Evaluation of Machine Learning Techniques for Identifying Phishing Emails: A Case Study with the Spam Assassin Dataset.
Samuel Twum1, Richard Sarpong2, Abraham Kwame Adomako3, Alpha Agusah4, Burma Poornima5 and Kadiatou Diallo6
1Department of Computer Application, Lovely Professional University, Punjab-India
samuel.12419294@lpu.in
2Department of Computer Application, Lovely Professional University, Punjab-India
sarpongrichard32@gmail.com
3Department of Computer Application, Lovely Professional University, Punjab-India
abrahamkadomako84@gmail.com
4Department of Computer Application, Lovely Professional University, Punjab-India
iamalphaagusah@gmail.com
5Department of Computer Application, Lovely Professional University, Punjab-India
poornimaburma@gmail.com
6Department of Computer Application, Lovely Professional University, Punjab-India
kadia.44ibmah@gmail.com
Abstract
Phishing attacks are a leading cybersecurity threat, which most commonly exploits the theft of sensitive user information through deceptive emails.
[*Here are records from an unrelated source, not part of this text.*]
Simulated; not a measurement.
{"formula": "ScIr2PdB", "space_group": "P4/mmm", "property": "orbital make-up of the electronic states", "method": {"name": "r²SCAN, with Löwdin's projections of the states", "program": "our DFT code", "known_error": "In our tests on 61 crystals, our DFT code and VASP agreed within 0.05 eV on a centre and 1 point on a share nine times in ten, but another choice of orbitals often changes a share by 10 to 60% of itself, and typically moves a centre by 0.1 eV, or by 0.3 for an early metal's d and 0.7 for a metal's p."}, "notes": ["Our DFT code projects the states on free atoms' orbitals, made orthogonal by Löwdin's method, and our own script averages over energy, so counts and shares are approximate.", "A shell's centre is the mean energy of the middle 80% of its filled states, over all its element's atoms, and its marks are the means around their 10% and 90% points. Its count includes its share of the bonds, so a formally empty shell has one too.", "Energies are from the Fermi level, and states are counted down to −12 eV, or −17 for Sc 3d and B 2p. A shell may have gaps between its marks, so its centre is a mean and needn't be a level. Weight in a distant band can pull a mark far out, and the centre too.", "Densities of states are of both spins, and are converged to about 5%, except beside narrow peaks and in dips. Those at the Fermi level are averaged over about 0.1 eV, so beside a steep edge they take in its tail.", "The rest of the states lies in shells that aren't named, such as most elements' outer s, or in no orbital, as between the atoms. Most metals' empty p shells aren't projected on, so their neighbours' counts and shares take in part of that weight.", "The d shell of Sc is wide enough to take in part of the neighbours' states, so its weight in the filled states and at the Fermi level can be too high.", "These states are calculated without spin–orbit coupling, which would split Ir 5d."], "values": {"filled_shells": {"Sc 3d": {"electrons_per_atom": 1.7, "centre_eV": -3.05, "lower_mark_eV": -5.4, "upper_mark_eV": -1.4}, "Ir 5d": {"electrons_per_atom": 8.0, "centre_eV": -3.2, "lower_mark_eV": -6.1, "upper_mark_eV": -1.1}, "Pd 4d": {"electrons_per_atom": 9.2, "centre_eV": -3.94, "lower_mark_eV": -6.2, "upper_mark_eV": -1.7}, "B 2p": {"electrons_per_atom": 2.6, "centre_eV": -5.52, "lower_mark_eV": -7.8, "upper_mark_eV": -2.1}}, "states_at_the_fermi_level_per_eV_per_atom": 0.13, "mean_states_per_eV_per_atom_in_ranges_from_the_fermi_level": {"−1.5 to 0 eV": 0.5, "−0.3 to 0 eV": 0.086, "0 to 0.3 eV": 0.21, "0 to 1.5 eV": 0.38}, "shares_at_the_fermi_level_percent": {"Ir 5d": 32, "Pd 4d": 27, "B 2p": 13, "Sc 3d": 6, "the rest": 21}, "states_at_the_fermi_level_per_eV_per_atom_of_its_element": {"Sc 3d": 0.039, "Ir 5d": 0.1, "Pd 4d": 0.17, "B 2p": 0.086}}, "structure": {"cell": {"a": 4.123, "c": 4.174}, "sites": [["Sc", "1a", 0, 0, 0], ["Ir", "2e", 0, 0.5, 0.5], ["Pd", "1c", 0.5, 0.5, 0], ["B", "1d", 0.5, 0.5, 0.5]], "relaxed_in": "r²SCAN", "starting_structure": "a calculated one from the Alexandria database"}, "ground_state": {"method": "r²SCAN", "program": "our DFT code", "energy_above_hull_meV_per_atom": 109, "magnetic_order": "none"}, "notes_on_the_results": {"notes": ["Within 1.5 eV of the Fermi level the density of states, per eV and atom and averaged over about 0.1 eV, is highest (1.47) at the upper end of that range. Within 1.5 eV of the Fermi level it is lowest (0.071) at −0.15 eV."]}, "run_times": {"this_property": ["Our DFT code, r²SCAN single point with density of states (5 atoms, 9×9×9 k-mesh, 16×16×16 k-mesh for the density of states): 34 s on 4 vCPUs (Intel Xeon)."]}}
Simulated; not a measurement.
{"formula": "CaIn6Ga2", "space_group": "C2/m", "property": "electric field gradients and quadrupole couplings", "method": {"name": "r²SCAN", "program": "dft", "known_error": "In our tests on 74 crystals, 83 quadrupole couplings of various elements lay typically 10% from the measured ones, and within 25% four times in five, though small ones can be far off."}, "notes": ["The gradients are for atoms at rest. Vzz is the tensor's principal value of largest size. A coupling is the size of eQVzz/h, for the isotope's tabulated quadrupole moment Q (Stone, IAEA, INDC(NDS)-0833, 2021). A site's number counts its element's sites in the structure's order.", "Spin–orbit coupling is left out, which can move the gradients at and beside In. In our tests it moved some heavy elements' by next to nothing, and Bi's in Bi₂Se₃ by over half."], "caution": "Some of these results are doubtful; see the notes after them.", "values": {"sites": {"Ca": {"Vzz_1e21_V_per_m2": 1.31, "asymmetry": 0.1, "isotope": "43Ca", "quadrupole_coupling_size_MHz": 1.3, "highest_NQR_line_MHz": 0.278}, "In1": {"Vzz_1e21_V_per_m2": 3.79, "asymmetry": 0.59, "isotope": "115In", "quadrupole_coupling_size_MHz": 70.7, "highest_NQR_line_MHz": 11.4}, "In2": {"Vzz_1e21_V_per_m2": 13.5, "asymmetry": 0.08, "isotope": "115In", "quadrupole_coupling_size_MHz": 251, "highest_NQR_line_MHz": 41.9}, "In3": {"Vzz_1e21_V_per_m2": -4.67, "asymmetry": 0.55, "isotope": "115In", "quadrupole_coupling_size_MHz": 87.2, "highest_NQR_line_MHz": 14.2}, "Ga": {"Vzz_1e21_V_per_m2": 4.37, "asymmetry": 0.04, "Vzz_axis": "at 85° to its shortest bond (to In)", "isotope": "69Ga", "quadrupole_coupling_size_MHz": 18.1, "highest_NQR_line_MHz": 9.04}}}, "structure": {"cell": {"a": 9.87, "b": 4.564, "c": 9.914, "beta": 89.98}, "sites": [["Ca", "2a", 0, 0, 0], ["In", "4i", -0.0487, 0, 0.3308], ["In", "4i", 0.3065, 0, 0.1447], ["In", "4i", 0.3471, 0, 0.5399], ["Ga", "4i", 0.3677, 0, 0.8238]], "relaxed_in": "r²SCAN", "starting_structure": "a calculated one from the Alexandria database"}, "ground_state": {"method": "r²SCAN", "program": "dft", "energy_above_hull_meV_per_atom": 84, "magnetic_order": "none"}, "notes_on_the_results": {"notes": ["By Löwdin's projections, Ga's p orbital along the axis of Vzz holds 0.62 electrons, and the two across it 0.73 each on average. These counts move charge from anions to cations, so they compare only between sites with like neighbours, and to about 0.03 electron. In our tests an imbalance of under 0.2 electron followed the gradient poorly.", "At Ca, In1, In2 and In3, a coarser mesh of k-points may change the gradient by up to a quarter, or by 0.04 × 10²¹ V/m² where it is small.", "The remaining notes are on the crystal's structure and ground state.", "The crystal's relaxation moved far from the starting structure."]}, "run_times": {"this_property": ["r²SCAN single point with electric field gradients, 2 runs (9 atoms): 21 s (960 k-points) and 34 s (2,000 k-points) on 16 vCPUs (AMD EPYC).", "r²SCAN single point (9 atoms, 432 k-points): 16 s on 16 vCPUs (AMD EPYC).", "Together these used 19 vCPU-minutes."]}}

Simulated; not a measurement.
{"formula": "MgZn2S3", "space_group": "Cmc2_1", "property": "large polarons", "method": {"name": "r²SCAN, by Fröhlich's model and Feynman's solution of it, from the band masses, the Born charges and the vibrations at Γ", "program": "dft", "known_error": "In our tests on six simple semiconductors and halides, the electrons' coupling lay within 20% of the value that follows from measurements in five (listed by Devreese, arXiv:cond-mat/0004497) and was half of it in CuCl (whose measured phonon we took from memory), and holes, edges of d or f bands and compounds of Pb, Bi or Po weren't tested."}, "notes": ["Masses are in electron masses, at the polar phonons' energy from each band edge, and α is the Fröhlich coupling. The model leaves out short-range forces, which can trap a carrier whatever its α.", "The remaining notes are on the crystal's structure and ground state.", "The gap in r²SCAN is typically 20 to 30% too narrow, by our tests."], "values": {"electron_frohlich_coupling": 0.669, "electron_polaron_binding_meV": 31, "electron_polaron_mass_m_e": 0.26, "hole_frohlich_coupling": 1.52, "hole_polaron_binding_meV": 70, "hole_polaron_mass_m_e": 1.8, "mean_longitudinal_polar_phonon_meV": 45}, "structure": {"cell": {"a": 11.644, "b": 6.723, "c": 6.317}, "sites": [["Mg", "4a", 0, 0.1704, 0], ["Zn", "8b", 0.1686, 0.3349, 0.4986], ["S", "4a", 0, 0.1779, 0.6125], ["S", "8b", 0.1726, 0.3394, 0.1278]], "relaxed_in": "r²SCAN", "starting_structure": "a calculated one from the Alexandria database"}, "ground_state": {"method": "r²SCAN", "program": "dft", "energy_above_hull_meV_per_atom": 17, "magnetic_order": "none"}, "notes_on_the_results": {"notes": ["ε∞ is 4.77 and ε₀ is 7.70, and 1/ε∞ − 1/ε₀, as a mean over directions, is 0.0799. The longitudinal polar modes that screen most lie between 39 and 49 meV.", "Electrons, at Γ: the conductivity mass is 0.23, and α uses ⟨√m⟩² = 0.23. Summed over the polar modes, α is 0.67, and with a mean phonon of 45 meV the length √(ħ/2mω) is 19.0 Å. The polaron is bound by 30.7 meV, and its mass is 0.26.", "Holes, at Γ: the conductivity mass is 1.4, and α uses ⟨√m⟩² = 1.2, over 3 bands. Summed over the polar modes, α is 1.52, and with a mean phonon of 45 meV the length √(ħ/2mω) is 8.4 Å. The polaron is bound by 70.4 meV, and its mass is 1.8. The bands' mixing, which is left out, would make the polaron heavier. By direction and band, the masses run from about 0.21 to 2.1 or more, so one mass stands for them only roughly."]}, "run_times": {"this_property": ["r²SCAN DFPT Γ-point phonons, permittivity and Born charges with their ground state (12 atoms, 36 k-points, further k-points of its own for the field's response): 35 s on 16 vCPUs (AMD EPYC).", "r²SCAN single point with band energies (12 atoms, 36 k-points, bands at 56 k-points): 19 s on 4 vCPUs (AMD EPYC).", "Together these used 11 vCPU-minutes."]}}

Conventional heuristics- and blacklists-based spam filters struggle to keep up with the evolving tactics of cybercriminals. The present research provides a comparison of several supervised machine learning classifiers—Random Forest, Logistic Regression, Naive Bayes, and XGBoost—for their ability to identify phishing emails using the SpamAssassin dataset. Text normalization and TF-IDF vectorization methods are used for preprocessing the dataset. Then we evaluate the performance of every model against metrics like accuracy, precision, recall, and F1-score. Word clouds and ROC curves are some of the visualization methods also used. Additionally, a voting classifier is utilized to explore ensemble learning. The findings show that ensemble techniques and advanced models like XGBoost provide a robust performance suitable for real-world phishing detection systems.
Keywords: TF-IDF Vectorization, ROC Curve, Natural Language Processing (NLP), Ensemble Learning, Spam Assassin Dataset.